PTT E&P is eyeing early-life producing assets or projects that are already sanctioned and ready for development, Somporn said in an interview in Bangkok.
It is also looking to work with its parent, PTT PCL, to invest in liquefied natural gas (LNG) plants, which would help feed the country’s growing demand.
“We’ll have to rely on mergers and acquisitions to maintain our growth,” Somporn said. “We’re looking at opportunities in the few hundred million to US$1 billion range.”
Oil prices had already fallen from the US$100 per barrel range into the US$60s, and he watched as over his first six months they cratered below US$30 to hit the lowest in more than a decade.
He kept the company focused on weathering the downturn by cutting costs and investments.
Meanwhile, proved reserves have fallen from the equivalent of 1.1 billion barrels of oil in 2009 to 695 million last year. That would last just five years at its current production rate.
Oil’s crash made deals difficult to close last year because it was hard to agree on long-term values.
While the market will remain volatile, Somporn said there is enough of a consensus now for buyers and sellers to find common ground.
PTT E&P is using a US$50 oil price forecast this year for its investment decisions.
“It’s a good time to grow while we have this cash with us,” he said.
The E&P company has US$4 billion in cash and marketable securities, which parent PTT accounts in its US$10.9 billion.
Most of the company’s wells are in Thailand and Myanmar, where Somporn is looking first for new supply.
Divestitures by oil majors seeking to maintain dividends in a lower revenue environment provide opportunities to find assets, he said.

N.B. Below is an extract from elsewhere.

Crystal	Theory	Remark	Predicted Tauc gap [eV]
amorphous Sb42Hf58	ML-r2SCAN with HSE06's shift	a learned potential made the glass; this method failed a lab check	2.26
titanium zirconium tantalum oxide glass (Zr/(Ti+Zr+Ta) = 0.37, Ta/(Ti+Zr+Ta) = 0.13)	ML-r2SCAN with HSE06's shift	a learned potential made the glass; this method failed a lab check	4.21
LaHfSiON glass (21.5 at.% La, 9.7 at.% Hf, 9.3 at.% Si, 38.1 at.% O and 21.4 at.% N)	ML-r2SCAN with HSE06's shift	a learned potential made the glass; this method failed a lab check	3.63
As–Te–Se glass (17 at.% As, 48 at.% Te and 35 at.% Se)	ML-r2SCAN with HSE06's shift	a learned potential made the glass; this method failed a lab check	0.78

Liquefied natural gas is another avenue for growth. Parent-company PTT is looking to expand gas imports to meet growing domestic demand fueled by economic expansion, while domestic production is declining and pipeline imports from Myanmar may be redirected to China.

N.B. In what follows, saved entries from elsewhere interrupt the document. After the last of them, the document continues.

Output of a DFT surrogate for real and hypothetical materials (not calculations):

Formula  Space group  Case  Theory  Remark  Result
Al3LiAs2Te2  P-4m2  temperature: 300  ML-r2SCAN meta-GGA  -  mean lattice thermal conductivity with one isotope of each element at 300 K by the Boltzmann equation in r2SCAN 18.1 W/(m K)
GaTi deposited on a-HfO2  -  -  ML-r2SCAN meta-GGA  a learned potential made the glass  unrelaxed work of separation 2.26 J/m²
palladium containing dissolved beryllium at 550 kelvin  -  -  ML-r2SCAN meta-GGA  -  free energy of segregation to grain boundaries -0.54 eV
Ga5Y9S21  P-1  -  ML-r2SCAN meta-GGA  -  electronic permittivity 6.25
Ba3As2O8  C2  -  ML-r2SCAN+U  without LO-TO splitting  top optical phonon 840 cm⁻¹
amorphous SiO2/HfO2 with an oxide layer of 50% Ba and 50% Hg  -  -  ML-r2SCAN meta-GGA  a learned potential made the glass; this method failed a lab check; the HfO2 is largely crystalline  threshold shift -1.173 V
Ba3P6O6N8  P-3  nitrogen-site sulfur  ML-HSE06 hybrid DFT  further charges may be stable  transition level above valence band (+1/0) 3.86 eV
ZnCu4Pt3  Pmmm  -  ML-r2SCAN meta-GGA  -  bulk modulus 197 GPa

“There is an opportunity for us to participate more on the LNG value chain,” Wuttikorn Stithit, PTT’s executive vice president for natural gas supply and trading, said in a separate interview. “It’s kind of a natural hedge, because when the price of LNG is high, from the projects we would have some value.”
Somporn said geography does not play as much of a limiting role for LNG projects.
He said he would prefer a project where the export facilities and production fields are combined, as opposed to projects such as those on the US Gulf Coast, where firms buy produced gas and then pay to have it liquefied for export.
PTT E&P owns an 8.5 percent stake in Anadarko Petroleum Corp’s proposed Mozambique LNG project.